[cairo] On fallback strategies (was Re: GSoC: Scan converting rasteriser update

Behdad Esfahbod behdad at behdad.org
Sat Oct 18 11:52:40 PDT 2008

Jeff Muizelaar wrote:
> On Mon, Oct 06, 2008 at 11:40:45AM -0400, Behdad Esfahbod wrote:
>> Carl Worth wrote:
>>> On Wed, 2008-10-01 at 15:19 -0400, Jeff Muizelaar wrote:
>>>> Overall comments:
>>>> - I don't really like the make_span_renderer interface. It might be better if
>>>>   instead of relying on the fallback surface, we had helpers that would be called from
>>>>   the image surface's fill and stroke methods.
>>> Agreed.
>>> This approach is a general one that could be applied liberally to
>>> cairo's code base to clean it up considerably. That is, it would be nice
>>> to have explicit code in each backend for each interface, calling into
>>> specific helper functions, rather than just returning UNSUPPORTED and
>>> relying on the fallback code to do something, (which might not be
>>> optimal across all backends). And even if the fallback code doesn't
>>> perform poorly, it makes the code much harder to read.
>> Actually I don't agree.  Having to make a call instead of just returning
>> UNSUPPORTED is going to make the code for backends considerably uglier.  Right
>> now one does ot even need to implement many of the methods.  Without
>> UNSUPPORTED one has to copy paste a lot of cruft, that need to be changed in
>> 10 places everytime the fallback implementation details change.
> These implementation details are often important to a backend. For
> example, the fallback path goes through a lot of work to deal with the
> mismatch between SOURCE and CLEAR mask bounding that cairo and
> pixman/XRender have. This wouldn't be necessary on other backends.
> The UNSUPPORTED model becomes problematic as soon as a backend wants to
> implement one of these methods previously unimplemented methods.
> Fallbacks are a all-or-nothing choice, so implementing anything that
> uses some of the previous fallback is difficult. This makes adjusting
> the behaviour of a fallback difficult for a backend.

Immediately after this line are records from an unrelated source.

| compound | symmetry | method | hole mass [m_e] |
|---|---|---|---|
| GaCoO3 | Pnma | ML-r2SCAN+U | 4.5 |
| Ge17F18O | P-1 | ML-r2SCAN+rVV10 | 2.28 |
compound	space group	case	theory	remark	result
monoclinic Mo5Sb8Te13Ti3Zr	Cm	-	ML-r²SCAN+rVV10	-	modulus of rigidity (G) 46.0 GPa
trigonal CoO2 (0001) surface	P-3m1	-	ML-r²SCAN+U	-	IP 8.28 eV
2L-ZrAsBr	-	-	ML-r²SCAN+rVV10	this method failed a lab check	work of adhesion 0.260 J m-2
rhombohedral GaRuZr2	R3m	-	ML-r²SCAN+rVV10	-	bulk modulus K 139 GPa
amorphous Al43B40Ge17	-	-	ML-DFT (r2SCAN)	a learned potential made the glass	energy of formation ΔEf 0.08 eV/atom
largely disordered Al3Y/Al2O3 interface	-	-	ML-DFT (r2SCAN)	a learned potential made the glass	W_sep (unrelaxed) 2.20 J m-2
amorphous In0.36Ga0.25W0.2Zn0.19O1.7	-	-	ML-r²SCAN+rVV10	a learned potential made the glass	Young modulus 85 GPa
amorphous Al0.72La0.28O1.5	-	-	ML-r²SCAN+rVV10	a learned potential made the glass	mass density 4.24 g/cm3
Ca3MgIn3Ag	P-3m1	-	ML-DFT (r2SCAN)	-	modulus of rigidity (G) 21.5 GPa
amorphous Si1O1.22N0.52 on Ge	-	-	ML-r²SCAN with hybrid band edges	a learned potential made the glass; this method failed a lab check	CBO (barrier for electrons) 3.77 eV
W(110) deposited on rock salt-type ScN(001)	-	-	ML-r²SCAN+rVV10 with HSE06 band edges	-	barrier height ΦBn -0.32 eV
Ba4P	Fdd2	(010) surface	ML-r²SCAN+rVV10	-	work function Φ 2.32 eV
hexagonal Nb3S3Se	P6_3/m	-	ML-r²SCAN+rVV10	-	Drude plasma frequency 1.75 eV
Cs3LiCu2MgTe4	C2/m	-	ML-r²SCAN+rVV10	-	mean κ_lat at 300 K with no phonon–isotope scattering (r2SCAN phonon BTE) 0.67 W/mK
tetragonal Mg3NbO5	I4mm	neutral O-site vacancy, O-rich	ML-DFT (r2SCAN)	-	E_form 5.97 eV
rhombohedral Cd2O12Te3	R-3	-	ML-r²SCAN+U	-	bulk modulus K 84 GPa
Predictions of a model fitted to DFT for possibly hypothetical materials (not first-principles results).

Al1 Au2 W3 [Pmma] was studied in ML-r2SCAN, where its bulk modulus equals 216 GPa.
The (100) surface of ThSb [Fm-3m] was studied in ML-r2SCAN+rVV10, where its work function φ equals 3.5 eV.
Within ML-r2SCAN, without spin-orbit coupling, over all directions, Ag1 Al1 O2 [C2/m] is found to have a conduction-band effective mass of 0.5 m_e.
Within ML-r2SCAN, the (110) face of Au1 Cu2 [Pnma] is found to have a work function φ of 4.7 eV.
Within ML-r2SCAN, a V_Se^× center in Cu1 Ga1 Mn1 Se3 [Cc] (Se-rich) is found to have a formation energy of 2.8 eV.
Within ML-RPBE, the (110) face of As3 Ge1 Si4 [P-43m] is found to have a DFT-RPBE OH adsorption energy of -0.9 eV.
MnTi2P3 [C2/m] was studied in ML-r2SCAN, where its bulk modulus equals 115 GPa.
Within ML-r2SCAN+rVV10, amorphous 42.7ZnO–41.6ZrO2–12.4Ga2O3–3.4SnO2 (mol%) (remark: a learned potential made the glass) is found to have a ΔE_form of -2.6 eV/atom.
Within ML-r2SCAN, amorphous Sb88Y12 oxynitride with 30% N (remark: a learned potential made the glass) is found to have an estimated E_gap (incl. tail states) of 2.1 eV.
Within ML-r2SCAN, F6 Sn2 Zn1 [P21/c] is found to have a conduction-band effective mass of 1.3 m_e.
I41md NbAs(001) on P21/c Mg3P2O8(011) was studied in ML-r2SCAN+rVV10 with HSE06 band edges (remark: this method failed a lab check), where its ΦBn equals 2.4 eV.
P-4m2 InGaSb2(001) [zincblende (100)] on F-43m GaAs(100) was studied in ML-r2SCAN+rVV10 with HSE06 band edges, where its valence band discontinuity ΔEv (positive if higher in InGaSb2) equals 0.4 eV.
CsSc3O5 [P-6m2] was studied in ML-r2SCAN, where its static dielectric constant equals 16.
Within ML-r2SCAN+rVV10 with HSE06 band edges, Fm-3m ThP(100) deposited on C2/c BeP2(110) (remark: this method failed a lab check) is found to have a ΦBn of 0.7 eV.
Within ML-DD-RSH-CAM, Sn on Se's site in Mg15Te4Se11 [P21] (remark: further charges may be stable) is found to have a (+/0) thermodynamic transition level above the valence band edge of 1.7 eV.
Within ML-r2SCAN, quasi-harmonic to first order, Cd2Ni3O5 [P63/mcm] is found to have a mean linear thermal expansion coefficient at 300 K from r2SCAN of 10 ppm/K.
Within ML-HSE06, Mg1 Na2 O4 [I41/a] is found to have an electronic dielectric constant of 2.5.
Within ML-r2SCAN, Ni2AgCu2Ga2 [C2/m] is found to have a ΔEf of -0.1 eV/atom.
Within ML-r2SCAN+rVV10, amorphous Sn75Al16In9 oxide (remark: a learned potential made the glass) is found to have a dens. of 6.2 g/cm3.
Within ML-r2SCAN, Ba2 Bi1 O6 Ru1 [P63/mmc] is found to have a conduction-band effective mass of 3 m_e.
Rh(001) on Ga2O3(100) (β-gallia structure) was studied in ML-r2SCAN+rVV10 (remark: this method failed a lab check), where its reversible work per unit area to separate the interface into two free surfaces equals 1.2 J/m2.
GaAlTe3 [Cc] was studied in ML-r2SCAN+rVV10, where its average lattice thermal conductivity κL at 300 K without isotope scattering (Boltzmann transport equation, r2SCAN) equals 4 W/mK.
InP/Al0.625Ga0.375As on GaAs(001) was studied in ML-HSE06 with spin–orbit coupling (remark: this method failed a lab check), where its valence band discontinuity ΔEv (positive if higher in InP) equals 0.0 eV.
Within ML-HSE06, Al6 Ho1 O18 Sc1 Sr6 [R-3] is found to have an electronic dielectric constant of 3.0.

# Machine-learning estimates for real and hypothetical materials (not simulated directly)

MgSi2B12 (Imma) by ML-hybrid DFT (HSE06) -> estimated band gap 2.22 eV
Mg3Ag4Ga (P-421m) by ML-DFT (r2SCAN) -> estimated band gap 0.00 eV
Neural-network predictions for materials that may not exist.

Calculations on the cesium sodium tin bromide CsNaSnBr$_6$ (space group P312) with ML-r²SCAN+rVV10 yield a hole effective mass m$_p$* of 11.3 m_e.

Calculations on K6Rb9Cu5O10 (space group P-1) with ML-DFT-r2SCAN yield a hole effective mass m$_p$* of 25.4 m_e.

With ML-DFT-r2SCAN, we obtain for Ag$_2$MnSiS$_4$ (space group Pna2$_1$) a hole effective mass m$_p$* of 2.91 m_e.

Calculations on BaMgB2O5 (space group P21/c) with ML-DFT-r2SCAN yield a hole effective mass m$_p$* of 9.7 m_e.

Calculations on NaCaBiMoO6 (space group P21) with ML-DFT-r2SCAN yield a hole effective mass m$_p$* of 3.5 m_e.

Calculations on the cesium uranium vanadium oxide CsUVO$_6$ (space group P2$_1$/c) with ML-DFT-r2SCAN yield a hole effective mass m$_p$* of 6.1 m_e.

Calculations on C$_7$H$_3$Cl$_2$FO$_4$ (space group P-1) with ML-r²SCAN+rVV10 yield a hole effective mass m$_p$* of 7.2 m_e.

Calculations on CsBiICl3 (space group P63/mmc) with ML-DFT-r2SCAN yield a hole effective mass m$_p$* of 2.45 m_e.

With ML-r²SCAN+rVV10, we obtain for the potassium thallium calcium chloride KTlCaCl$_6$ (space group P-31c) a hole effective mass m$_p$* of 12.0 m_e.

With ML-r²SCAN+rVV10, we obtain for CsNdZnSe3 (space group Cmcm) a hole effective mass m$_p$* of 0.82 m_e.

Calculations on tetralithium diphosphate (space group P-1) with ML-DFT-r2SCAN yield a hole effective mass m$_p$* of 12.0 m_e.

Calculations on ZnAl3ZrN5 (space group P63mc) with ML-DFT-r2SCAN yield a hole effective mass m$_p$* of 1.39 m_e.

Calculations on CsNaTeF$_6$ (space group R3m) with ML-r²SCAN+rVV10 yield a hole effective mass m$_p$* of 12.7 m_e.

With ML-r²SCAN+U, we obtain for ScY3Ti4S12 (space group P1) a hole effective mass m$_p$* of 4.8 m_e.

Calculations on PdTeBr$_6$ (space group R-3) with ML-r²SCAN+rVV10 yield a hole effective mass m$_p$* of 1.71 m_e.

Calculations on the barium platinum sulfide Ba$_3$PtS$_2$ (space group I4/mmm) with ML-DFT-r2SCAN yield a hole effective mass m$_p$* of 0.75 m_e.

At the ML-r²SCAN level, the VCoSi/GaN(0001) interface shows an interface energy of 2.45 J/m².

Values estimated by a neural network for known or invented materials (not calculations).

ML-r2SCAN run on Fe₂NiZnN [P4/mmm] finished: mass per unit volume = 7.76 g/cm³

* SrGeSb₂O₈ (space group C2/c, #15): ML-r²SCAN static dielectric constant ε0 10.5
* LaInW₂O₈ (space group I-4, #82): ML-r2SCANh static dielectric constant ε0 22.6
Machine-learning estimates for possibly hypothetical materials (not simulated directly)

F₅Pd₂Rb (#74) / ML-r2SCAN meta-GGA / hole effective mass mh*: 1.3 m0
Ba₄CaCuGeS₁₀Sn (#9) / ML-r2SCAN meta-GGA / hole effective mass mh*: 7 m0
ordered NaI₀.₅Br₀.₅O₂ (#31) / ML-r2SCAN meta-GGA / hole effective mass mh*: 9 m0
AuLa₃PS₇ (#173) / ML-r2SCAN meta-GGA / hole effective mass mh*: 2.4 m0
AtBr₃Cs₄ (#65) / ML-r2SCAN+rVV10 / hole effective mass mh*: 3.1 m0
BeCl₄InNa (#11) / ML-r2SCAN+rVV10 / hole effective mass mh*: 1.3 m0
AuH₃KN (#15) / ML-r2SCAN meta-GGA / hole effective mass mh*: 0.4 m0
BaBr₂HgO₂Pb (#8) / ML-r2SCAN+rVV10 / hole effective mass mh*: 2.2 m0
Estimates, from a fitted model

For each compound: ML-estimated formation enthalpy [eV/at.]; ML-estimated volume per atom [Å³]; ML-estimated bulk modulus [GPa]; ML-estimated Debye temperature [K]
LaCd5 = -0.27 24.0 57 200
F$_2$N = -0.56 14.84 6.0 170
K2Dy2Ti2TeO11 = -2.88 13.41 126 470
HfTiV$_6$Cu$_6$O$_{25}$ = -2.09 12.78 85 420
Cd(CoO$_2$)$_2$ = -1.35 10.40 212 440
mercury antimonide (Hg$_2$Sb$_6$) = 0.01 28.8 42.2 140
RePd intermetallic (Pm$\bar{3}$m) = -0.03 14.52 276 380
Cs2ReBr6 = -1.27 34.3 12.8 110
Sr5Al2V4O18 = -3.07 13.93 82 440
Cl2HTl = -0.87 24.4 15.5 130
Ge$_{23}$Rb$_4$ = -0.09 23.8 53 260
LiO$_2$Au = -0.99 11.10 88 310
molybdenum bromide (MoBr$_6$) = -0.53 30.5 11.3 130
Eu$_{1.04}$Au$_{2.96}$Ag$_{0.948}$Mg intermetallic = -0.55 20.7 76 170
Sc$_2$Si$_3$IrPt$_4$ = -1.04 15.17 197 290
P4/mbm As3B2 = -0.07 15.69 76 420
IrO$_2$SCl$_6$ = -0.68 23.6 10.5 150
strontium neodymium zinc oxide (SrNd$_2$ZnO$_5$) = -3.17 14.07 126 400
barium yttrium selenide (BaY$_2$Se$_4$) = -2.25 28.4 55 240
indium selenide (In$_3$Se$_4$) = -0.61 25.9 39.4 180
BrErO = -3.28 20.0 44.9 230
Co$_3$Pd$_2$ intermetallic = -0.03 12.70 186 370
HfSeO$_5$ = -2.07 14.56 72 350
cadmium iron sulfide (CdFe$_2$S$_4$) (Fd$\bar{3}$m) = -0.61 20.3 63 270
ML estimates for materials that may not exist (not calculations).

With ML-DFT-PBEsol, we obtain for the Zr₃GaN (210) surface [Pm-3m, No. 221] a specific surface energy of 1.78 J m⁻².
With ML-DFT (r2SCAN), we obtain for the ScYO₃ (21-34) surface [R-3, No. 148] a specific surface energy of 1.35 J m⁻².
With ML-r2SCAN+rVV10, we obtain for the RbSrBiBr₆ (10-10) surface [P-31c, No. 163] a specific surface energy of 0.20 J m⁻².
Calculations on the Zr₂As (0001) surface [P6₃/mmc, No. 194] with ML-DFT-PBEsol yield a specific surface energy of 1.74 J m⁻².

ML estimates for materials that may not exist

Lu2Ca2NaAsTe2O2 (space group C2/m), carriers: holes by ML-HSE06 with spin-orbit coupling where it matters, averaged at 300 K, over all directions → average hole effective mass (HSE06) 0.35 m₀
Be2Sr3Na2Ge5O16 (space group P2_1/c) by ML-r²SCAN → mh 14.0 m₀
C16H11NO2 (space group P-1) by ML-r2SCAN+rVV10 → mh 7.8 m₀
NbHfSrNaO6 (space group F-43m) by ML-r²SCAN → mh 2.10 m₀
Rb2Cu4Te10PtW2 (space group P2/c) by ML-r²SCAN → mh 0.95 m₀
HfSrGe3O9 (space group P-6c2) by ML-r²SCAN → mh 4.3 m₀
ScFr2SbHBr7 (space group P2_1) by ML-r2SCAN+rVV10 → mh 3.22 m₀
Y3B2AsO9 (space group P213) by ML-r²SCAN → mh 17.6 m₀
Rb5InPb8 intermetallic (space group R-3m) by ML-r²SCAN → mh 0.258 m₀
Cs8Li3Al4AgF24 (space group Fm-3m) by ML-r²SCAN → mh 35 m₀
strontium mercury barium selenide (SrHgBa2Se4) (space group I-42m) by ML-r2SCAN+rVV10 → mh 1.11 m₀
yttrium cobalt oxide (YCo3O6) (space group C2/c) by ML-r²SCAN → mh 4.6 m₀
B2H6TeSBr4 (space group P-1) by ML-r2SCAN+rVV10 → mh 2.69 m₀
Si17Li20F2N4O3Se (space group P1) by ML-r2SCAN+rVV10 → mh 0.78 m₀
Hf2RaBaK4H16 (space group Imm2) by ML-r²SCAN → mh 2.44 m₀
MnCuCl2F2 (space group P3) by ML-r2SCAN+U → mh 5.4 m₀
cesium uranium chloride (Cs3UCl6) (space group P2_1/c) by ML-r2SCAN+U+rVV10 → mh 36 m₀
BaBAsO4 (space group P1) by ML-r2SCAN+rVV10 → mh 4.3 m₀
Sc4Se3SCl4 (space group Pm) by ML-r²SCAN → mh 0.83 m₀
C12H14BiBr5N2 (space group P2_1/c) by ML-r2SCAN+rVV10 → mh 1.92 m₀
Zn3Be3Se4S2 (space group P2) by ML-r2SCAN+rVV10 → mh 0.67 m₀
Si5O9 (space group P1) by ML-r2SCAN+U → mh 3.16 m₀
Si24H30B2N2O2 (space group P-1) by ML-r2SCAN+rVV10 → mh 2.59 m₀
ScMgIrSn intermetallic (space group F-43m) by ML-r²SCAN → mh 0.46 m₀
CuTaP2O8 (space group P2_1/m) by ML-r²SCAN → mh 9.5 m₀
GaPSe3 (space group C2/m) by ML-r2SCAN+rVV10 → mh 0.86 m₀
CaAgRhF6 (space group P312) by ML-r²SCAN → mh 11.8 m₀
PdS2 (palladium disulfide) (space group R-3m) by ML-r2SCAN+rVV10 → mh 1.22 m₀
Tb2Ti2O7 (terbium titanate) (space group R3) by ML-r²SCAN → mh 2.97 m₀
Sn2InBeCa2FrCl12 (space group P2_1/m) by ML-r2SCAN+rVV10 → mh 4.5 m₀
Li2Sb4O11 (space group C2/c) by ML-r²SCAN → mh 5.1 m₀
rubidium tantalum indium fluoride (Rb3Ta2InF14) (space group P2_12_12) by ML-r²SCAN → mh 15.8 m₀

Using UNSUPPORTED does not mean we can't have
It's not either/or.  Define UNSUPPORTED as calling cairo_surface_fallback_XXX().

> Further, I don't see why one would have to copy paste a lot of cruft
> when we can have a utility function that's called. There's no reason a
> fill() implementation would need to be anything more than a single
> function call.

I'm talking about that single-line function that needs to be copied in 12
different backend files, and modified every time the backend signature changes.

>> I think the idiom is very readable and useful when you grasp it:  a function
>> returning cairo_int_status_t can return UNSUPPORTED and not worry about what
>> happens, while one returning cairo_status_t can't.  That simple, and a lot can
>> be checked using static analysis.
> That's not really true; you do need to worry about what happens. If you
> have a backend that doesn't implement fill() you have to implement
> composite_trapezoids(). composite_trapezoids() certainly isn't the only
> logical operation to implement fill with, a backend end could, for
> example, want composite_spans(), composite_flattened_polygon() or
> composite_non_intersecting_polygon(). We wouldn't want to probe each
> backend for each of these possible operations. 

Sure, some operations may be better fallbacked using a function calling helper
functions.  But for show_glyphs for example, there's no way to do it cleaner
than using UNSUPPORTED.  The way it works currently is:

	try surface_backend->show_glyphs
			try font_backend->show_glyphs
			create a mask, add glyphs to it and paint it

Vladimir Vukicevic wrote:

> I agree with Carl here -- having the fallback invoked explicitly in
> the backend would lead to much simpler and clearer backend code.  The
> way that it's structured currently, there's magic that happens in
> multiple places, and you have to follow the UNSUPPORTED-returns back
> to wherever they were handled.  It's pretty confusing and hard to
> read, and also doesn't allow for some optimizations based on having
> more finer-grained control of when/how to invoke fallback code.

Currently the backend interface has like 15 methods, many backends implement
only five of them.  How does adding ten one-line functions make it more readable?